Donald Trump has been insisting that “the wall” is a national security issue. He’ll have to make that claim during his eight minutes of terror on Tuesday night if he actually wants to put any cash behind his declaration of a national emergency. To support that unsupportable position, Trump has been claiming that thousands of terrorists have been pouring over the southern border.
Desperate to provide some basis for Trump’s claims, the Department of Homeland security issued a “fact sheet” stating that “3,755 known or suspected terrorists tried to enter or travel to the United States in fiscal year 2017.” Sarah Sanders rounded up to 4,000 when repeating this claim in an interview.

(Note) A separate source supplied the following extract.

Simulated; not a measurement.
{"material": "amorphous SiO₂/largely crystalline HfO₂ with an oxide layer of 75% Sr and 25% Y", "family": "dipole layers between amorphous silica and largely crystalline hafnia", "design": {"dopant": "Y", "codopant": "Sr", "share": 75}, "added_cations_1e14_per_cm2": {"Sr": 5.44, "Y": 1.81}, "method": "Learned potentials made this structure. NEP89 quenched the two films, and PET-MAD relaxed them, and then, with every mass set to 25 u, melted the middle of the stack at 5000 K, held it at 3200 K for 4.5 ps, cooled it to 1400 K in 9 ps and then to 100 K, and relaxed it. r²SCAN at 500 eV (PAW, Γ point, dipole correction) then relaxed it for up to 12 steps, towards 0.12 eV/Å. Atoms tagged 0 stayed where the potentials put them, and those tagged 2 moved as one body. The undoped stacks' and crystalline oxides' values were calculated beforehand in the DFT code, with the same PAW files. A threshold shift is the vacuum step of a blank, which is the same stack with a layer of HfO₂, less this stack's.", "check_against_measurements": "This method missed its check: for six elements, differences between mean shifts were 0.32 V off, where 0.25 was allowed and predicting no change gives 0.44. That supports a large change's direction, and not its size. The other quantities are unchecked. Measured with Sr alone, in other stacks: the most negative of five caps of unknown dose (Kirsch et al., Applied Physics Letters, 2008), whose shifts were 0.25 to 0.6 V in size (Sivasubramani et al., VLSI Symposium 2007). Measured with Y alone, in other stacks: −0.14 V for 0.1 nm of its oxide, and −0.22 V for 0.7 nm (Zheng et al., IEEE Transactions on Electron Devices, 2022).", "limits": "There is no silicon channel, gate metal or fixed charge, and the layer was put at the interface by hand. The potentials have no explicit long-range electrostatics. PET-MAD's energies favour large dipoles more than r²SCAN's do, so it probably exaggerates differences between layers. The slab's free faces can set its gap. The melt's height is fixed by an assumed volume for each oxide, which the added thickness mostly repeats.", "note": "This is one small glass. Its step scatters from glass to glass by 0.6 to 1.2 V, depending on the layer, so only the mean of many is a prediction. A state's shares are as the DFT code divides it among the atoms, and another division would give other shares.", "zero_of_the_shifts": "The blank only adds HfO₂ to HfO₂, which should shift nothing, yet its vacuum step lies 0.26 ± 0.05 V from that of the stack with no layer, for an unknown cause. So the zero of these shifts is unsure by about that much, and those from the blank were mostly more negative than the measured ones.", "threshold_shift_of_all_cells_V": {"mean": -1.021, "standard_error": 0.069, "cells": 126, "mean_from_the_stack_with_no_layer": -0.76}, "r2SCAN": {"vacuum_step_hafnia_less_silica_eV": -0.775, "slab_gap_eV": 4.202, "highest_filled_state_shares": {"O": 0.96, "Si": 0.0, "Hf": 0.02, "Y": 0.01, "Sr": 0.01}, "lowest_empty_state_shares": {"O": 0.4, "Si": 0.0, "Hf": 0.6, "Y": 0.0, "Sr": 0.0}, "threshold_shift_V": -0.75, "largest_force_left_eV_per_angstrom": 0.099, "dopants": {"Sr": {"effective_coordination_number": 5.13, "oxygen_bond_angstrom": 2.542, "share_of_its_oxygens_on_Si": 0.42, "share_of_its_oxygens_on_Hf": 0.58}, "Y": {"effective_coordination_number": 5.44, "oxygen_bond_angstrom": 2.248, "share_of_its_oxygens_on_Si": 0.5, "share_of_its_oxygens_on_Hf": 0.5}}, "Si_O_Si_bridges": 44, "oxygens_on_one_Si": 8, "O_O_bonds": 0}, "structure_from_the_learned_potentials": {"cell_angstrom": [10.5, 10.5, 29.0], "elements": "O Si Si O O O Si O O O O Si O Si Si O Si Si O O O Si Si O O O O O O O O O Si O O O Si Si O O O Si O O O O Si O Si O Si O O O O Si O O Si Si O O Si Si O O Si O Si O O O Hf O O Hf O O Hf O O O Hf Hf Hf O O Hf O O Hf O O Hf O O O Hf O O O O O O Hf Hf O O O O O O O O O O O Hf Hf O O O O O O Hf Hf O O Hf O O Hf Hf Hf O O O O Hf O Hf Hf Hf O O O Y O Sr O Sr Sr Sr Sr Y O O O O Sr", "tags": "11011110011110101111101110110111100101000000001100000110011111001001000012212211222112212211122211111112211121121222122111212212221122222111122111111111111111111", "positions_angstrom": [[1.419, 2.652, 9.685], [1.794, 8.103, 9.245], [0.545, 3.571, 8.719], [0.955, 1.9, 12.189], [0.009, 4.765, 9.745], [7.85, 2.35, 11.729], [5.563, 3.428, 13.535], [4.433, 6.752, 5.132], [5.133, 9.379, 5.628], [8.5, 9.186, 10.467], [4.844, 5.48, 9.394], [10.123, 6.248, 10.281], [6.624, 9.728, 12.472], [8.955, 9.348, 6.769], [4.342, 1.388, 11.694], [5.259, 4.156, 5.188], [8.378, 6.388, 12.453], [7.074, 8.846, 11.2], [8.515, 6.412, 14.013], [3.374, 2.627, 11.368], [8.705, 6.524, 9.565], [8.358, 6.497, 8.022], [2.621, 9.293, 11.701], [5.749, 4.076, 12.011], [1.559, 4.373, 11.928], [4.256, 7.725, 7.57], [0.466, 7.565, 9.918], [9.907, 6.505, 11.861], [6.817, 6.023, 7.946], [6.95, 3.147, 14.282], [7.212, 7.313, 11.767], [5.16, 1.825, 13.058], [5.989, 0.179, 9.325], [9.848, 2.943, 7.745], [9.446, 10.3, 7.983], [3.284, 8.001, 12.327], [4.066, 5.213, 5.566], [1.792, 2.948, 11.271], [5.896, 3.523, 7.598], [5.955, 1.586, 5.673], [10.474, 4.151, 5.455], [6.244, 3.152, 6.052], [1.408, 8.662, 7.806], [2.59, 8.597, 5.565], [10.284, 9.016, 5.843], [8.441, 7.936, 7.342], [7.215, 3.732, 11.326], [10.064, 0.637, 10.456], [6.064, 0.06, 6.286], [7.864, 3.404, 5.866], [1.165, 8.214, 6.273], [2.559, 4.74, 5.118], [1.379, 4.453, 7.622], [7.506, 0.762, 9.316], [3.583, 0.047, 12.181], [1.242, 4.994, 6.07], [0.971, 6.608, 6.101], [2.643, 6.696, 9.296], [0.11, 0.493, 12.008], [8.915, 10.474, 9.536], [5.999, 9.161, 9.975], [7.064, 4.042, 9.757], [9.262, 3.897, 6.53], [3.867, 6.323, 8.359], [5.15, 1.14, 10.326], [5.434, 0.229, 7.786], [4.122, 8.143, 5.971], [2.567, 9.243, 10.063], [6.134, 4.733, 8.66], [9.126, 5.378, 7.172], [7.634, 10.082, 6.129], [3.843, 5.244, 7.165], [3.842, 0.094, 18.292], [5.526, 7.675, 22.065], [5.525, 10.398, 21.871], [1.754, 7.58, 16.476], [9.025, 7.675, 22.063], [7.277, 5.189, 23.826], [10.116, 4.31, 17.164], [6.859, 8.16, 15.794], [9.028, 10.398, 21.872], [0.275, 2.748, 23.876], [9.026, 3.896, 23.453], [9.025, 2.811, 19.807], [6.719, 9.733, 16.904], [3.775, 5.189, 23.826], [9.024, 2.424, 22.063], [2.39, 5.502, 19.362], [3.775, 7.997, 23.878], [7.275, 2.747, 23.882], [8.637, 8.911, 19.378], [5.32, 1.548, 18.137], [9.186, 2.391, 17.926], [9.027, 9.145, 23.455], [0.276, 7.997, 23.878], [0.276, 10.44, 23.829], [8.219, 5.153, 16.767], [2.05, 2.403, 19.597], [8.787, 7.394, 18.173], [10.335, 3.121, 15.663], [6.35, 4.105, 18.665], [9.107, 4.68, 19.242], [5.754, 6.81, 18.223], [0.274, 5.19, 23.826], [2.026, 3.895, 23.453], [7.531, 5.791, 18.601], [3.57, 3.84, 19.697], [0.221, 8.694, 15.818], [7.275, 10.438, 23.828], [0.93, 6.803, 19.99], [0.241, 1.82, 20.28], [9.027, 5.149, 21.869], [3.761, 1.382, 20.222], [2.026, 10.398, 21.871], [5.526, 5.149, 21.87], [5.526, 2.424, 22.066], [6.543, 9.407, 19.059], [5.526, 3.896, 23.453], [7.275, 6.56, 22.353], [2.201, 1.231, 18.023], [8.618, 9.988, 17.732], [2.837, 6.159, 17.625], [2.026, 2.424, 22.064], [4.507, 4.367, 14.258], [3.776, 2.748, 23.879], [3.775, 1.309, 22.354], [5.399, 2.736, 19.722], [7.276, 7.997, 23.88], [2.025, 5.149, 21.87], [2.026, 9.145, 23.454], [1.14, 3.96, 18.645], [2.093, 8.944, 17.981], [0.275, 6.559, 22.352], [5.526, 9.146, 23.455], [0.274, 1.309, 22.353], [2.025, 7.676, 22.062], [3.776, 10.439, 23.83], [7.293, 7.09, 20.289], [3.824, 9.262, 19.798], [1.762, 8.642, 19.953], [3.738, 6.727, 20.289], [7.275, 1.31, 22.355], [3.775, 6.56, 22.352], [5.41, 7.91, 19.804], [8.172, 4.845, 11.986], [9.568, 0.526, 13.207], [1.126, 9.734, 12.161], [9.006, 7.333, 15.894], [7.102, 0.587, 15.54], [0.045, 0.537, 16.727], [7.263, 1.945, 20.26], [4.703, 9.113, 14.208], [7.092, 2.747, 16.658], [10.035, 3.787, 13.419], [4.805, 6.016, 16.171], [7.493, 0.995, 13.422], [0.008, 9.436, 19.822], [0.362, 6.027, 16.399], [4.668, 9.81, 16.696], [3.234, 7.521, 15.226], [3.608, 5.619, 12.09]]}, "structure_after_r2SCAN": {"cell_angstrom": [10.5, 10.5, 29.0], "elements": "O Si Si O O O Si O O O O Si O Si Si O Si Si O O O Si Si O O O O O O O O O Si O O O Si Si O O O Si O O O O Si O Si O Si O O O O Si O O Si Si O O Si Si O O Si O Si O O O Hf O O Hf O O Hf O O O Hf Hf Hf O O Hf O O Hf O O Hf O O O Hf O O O O O O Hf Hf O O O O O O O O O O O Hf Hf O O O O O O Hf Hf O O Hf O O Hf Hf Hf O O O O Hf O Hf Hf Hf O O O Y O Sr O Sr Sr Sr Sr Y O O O O Sr", "tags": "11011110011110101111101110110111100101000000001100000110011111001001000012212211222112212211122211111112211121121222122111212212221122222111122111111111111111111", "positions_angstrom": [[1.362, 2.638, 9.719], [1.777, 8.086, 9.241], [0.545, 3.571, 8.719], [0.852, 1.866, 12.235], [0.02, 4.774, 9.739], [7.709, 2.2, 11.658], [5.516, 3.306, 13.506], [4.433, 6.752, 5.132], [5.133, 9.379, 5.628], [8.472, 9.121, 10.45], [4.843, 5.482, 9.389], [10.113, 6.237, 10.294], [6.585, 9.617, 12.454], [8.955, 9.348, 6.769], [4.282, 1.301, 11.677], [5.259, 4.156, 5.188], [8.326, 6.277, 12.445], [7.049, 8.756, 11.178], [8.438, 6.274, 14.013], [3.289, 2.525, 11.386], [8.708, 6.519, 9.562], [8.358, 6.497, 8.022], [2.57, 9.242, 11.678], [5.741, 4.011, 12.015], [1.544, 4.332, 11.975], [4.256, 7.725, 7.57], [0.466, 7.557, 9.959], [9.859, 6.459, 11.876], [6.817, 6.023, 7.946], [6.872, 2.993, 14.291], [7.177, 7.206, 11.731], [5.109, 1.729, 13.026], [5.961, 0.116, 9.325], [9.848, 2.943, 7.745], [9.446, 10.3, 7.983], [3.214, 7.927, 12.267], [4.066, 5.213, 5.566], [1.713, 2.894, 11.319], [5.896, 3.523, 7.598], [5.955, 1.586, 5.673], [10.474, 4.151, 5.455], [6.244, 3.152, 6.052], [1.408, 8.662, 7.806], [2.59, 8.597, 5.565], [10.284, 9.016, 5.843], [8.441, 7.936, 7.342], [7.201, 3.644, 11.318], [10.015, 0.59, 10.48], [6.064, 0.06, 6.286], [7.864, 3.404, 5.866], [1.165, 8.214, 6.273], [2.559, 4.74, 5.118], [1.379, 4.453, 7.622], [7.475, 0.696, 9.312], [3.553, -0.042, 12.19], [1.242, 4.994, 6.07], [0.971, 6.608, 6.101], [2.615, 6.678, 9.26], [0.051, 0.439, 12.033], [8.89, 10.429, 9.539], [5.975, 9.088, 9.95], [7.058, 4.052, 9.767], [9.262, 3.897, 6.53], [3.867, 6.323, 8.359], [5.082, 1.056, 10.306], [5.434, 0.229, 7.786], [4.122, 8.143, 5.971], [2.541, 9.241, 10.044], [6.134, 4.733, 8.66], [9.126, 5.378, 7.172], [7.634, 10.082, 6.129], [3.843, 5.244, 7.165], [3.606, -0.475, 18.205], [5.347, 7.027, 21.974], [5.345, 9.75, 21.781], [1.651, 7.129, 16.299], [8.846, 7.026, 21.973], [7.098, 4.541, 23.736], [10.001, 3.882, 17.124], [6.681, 7.842, 15.825], [8.849, 9.75, 21.782], [0.096, 2.1, 23.786], [8.846, 3.248, 23.363], [8.746, 2.28, 19.704], [6.568, 9.452, 16.904], [3.595, 4.541, 23.736], [8.844, 1.776, 21.973], [2.408, 4.943, 19.082], [3.595, 7.349, 23.788], [7.096, 2.099, 23.791], [8.532, 8.4, 19.318], [5.229, 0.956, 18.053], [8.971, 1.889, 17.828], [8.848, 8.497, 23.364], [0.097, 7.349, 23.787], [0.097, 9.792, 23.738], [8.065, 4.719, 16.765], [1.871, 1.88, 19.487], [8.79, 6.819, 18.237], [10.162, 2.724, 15.596], [6.594, 3.395, 18.969], [9.161, 4.152, 19.165], [5.651, 6.096, 18.243], [0.095, 4.542, 23.736], [1.847, 3.247, 23.362], [7.504, 5.24, 18.652], [3.519, 3.247, 19.514], [0.126, 8.288, 15.737], [7.096, 9.79, 23.738], [0.924, 6.186, 19.719], [0.037, 1.374, 20.166], [8.848, 4.501, 21.778], [3.562, 0.786, 20.111], [1.847, 9.75, 21.781], [5.347, 4.501, 21.78], [5.347, 1.776, 21.975], [6.429, 8.819, 18.949], [5.347, 3.248, 23.363], [7.096, 5.912, 22.262], [1.999, 0.701, 17.925], [8.542, 9.357, 17.574], [2.801, 5.681, 17.366], [1.847, 1.775, 21.973], [4.441, 4.228, 14.218], [3.596, 2.1, 23.789], [3.596, 0.661, 22.264], [5.285, 2.056, 19.702], [7.097, 7.349, 23.79], [1.845, 4.501, 21.78], [1.847, 8.497, 23.364], [1.127, 3.438, 18.405], [2.022, 8.408, 17.881], [0.095, 5.911, 22.262], [5.347, 8.497, 23.364], [0.095, 0.661, 22.263], [1.846, 7.027, 21.971], [3.596, 9.791, 23.739], [7.171, 6.569, 20.246], [3.715, 8.681, 19.694], [1.663, 8.017, 19.852], [3.613, 6.154, 20.194], [7.095, 0.661, 22.264], [3.596, 5.912, 22.262], [5.289, 7.327, 19.747], [8.201, 4.709, 12.01], [9.51, 0.331, 13.227], [1.093, 9.696, 12.157], [8.853, 7.074, 15.992], [7.024, 0.288, 15.507], [-0.21, 0.215, 16.414], [7.103, 1.128, 20.198], [4.624, 8.945, 14.138], [6.886, 2.429, 16.615], [10.194, 4.128, 13.69], [4.866, 5.909, 16.011], [7.466, 0.898, 13.407], [-0.085, 8.836, 19.787], [0.217, 5.552, 16.148], [4.51, 9.356, 16.595], [3.097, 7.199, 15.017], [3.587, 5.562, 12.169]]}, "run_times": ["melt and quench of 2 cells with the learned potential PET-MAD, 64 runs (161 atoms): 2,506 to 7,075 s each on 4 vCPUs (AMD EPYC, Intel Xeon).", "r²SCAN relaxation, 128 runs (161 atoms): 135 to 1,122 s each on 16 vCPUs (AMD EPYC, Intel Xeon).", "HSE06 single point, 4 runs (161 atoms): 545 to 1,214 s each on 16 vCPUs (AMD EPYC, Intel Xeon)."]}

But those numbers don’t have anything to do with the border. That’s the number from all points of entry, including not just Canada, but every airport in the nation. In fact, that includes every airport in the world. Because most of those who were stopped were stopped before they ever got on a flight. These aren’t dangerous people who were tackled crossing a U.S. border. They’re people who were simply denied a flight somewhere, anywhere, in the world.
Even then, it’s not a true statement that more than 3,000 terrorists were stopped. That’s everyone who was a known or suspected terrorist—including people whose only crime was displaying a “terroristic travel pattern.” Many of those “suspected terrorists” were stopped from entering the United States just because they came from, or visited, a place DHS considers terrorist-y, with no other evidence that they were in any way involved in terrorism. And even the “known terrorists” weren’t necessarily known terrorists, since many of these stops seemed to be cases of mistaken identity, with people stopped from traveling just because they shared all or part of a name with someone on the no-fly list.
If there was a wall across the southern border, and that wall somehow let in all the good people and stopped all the bad people, just how many bad people would that be?
CNN reports that number was “about a dozen” according to officials—though they didn’t provide a scale for “about.” Military Times notes that Trump had recently given a number of 10 “very serious people.” Except Trump made it 10 people a day rather than a dozen a year. So perhaps “about a dozen” is actually 10. Of that “about,” DHS went on to say that “about half” tried to illegally enter the United States. So, if completely built, and completely effective, the wall would stop … would that be two people? Maybe five? Six at the most?
The State Department report for 2016 had a more precise number. That report stated there was “no credible information that any member of a terrorist group has traveled through Mexico to gain access to the United States." Zero. The real number is zero.
The Military Times article documents the development of Trump’s claims about terrorists on the border. That started with the 2017 State Department report showing no evidence that there had been any terrorists crossing from Mexico. But that report was followed last January with a DHS report concerning about seven “encounters” a day with people trying to enter the United States. Again, that would be people everywhere in the world, including at every airport and at every embassy or consulate where people go to apply for visas. Then Trump made his declaration about 10 “very serious” people.
But honestly, trying to connect those reports to Trump’s statement is rather pointless. It seems clear that Trump got his “very serious” number from the place he gets all his other numbers: straight out of his ass.
Scaring people about the southern border has been part of Trump’s play from he beginning. And it’s not just Trump. Plenty of Republicans have made statements about the dangerous terrorists swarming over the border, with claims that Middle Eastern terrorists were mingling with people coming from Honduras—because all brown people obviously look alike. But then, the Republican lieutenant governor of Texas was already claiming that Islamic prayer mats were littering the Texas countryside in 2014.
In a speech in Washington, D.C., on Friday, outgoing Lt. Gov. David Dewhurst doubled down on claims that Muslim prayer rugs had been found on the Texas-Mexico border.
"Prayer rugs have recently been found on the Texas side of the border in the brush," Dewhurst said at the Values Voter Summit, according to a report on Friday by Talking Points Memo, a liberal news site.
There were exactly as many prayer rugs then as there are terrorists now. The biggest threat to America’s southern border isn’t Middle Eastern terrorists. It’s Donald Trump’s wall, and the lawless actions he’s willing to take in order to see it built.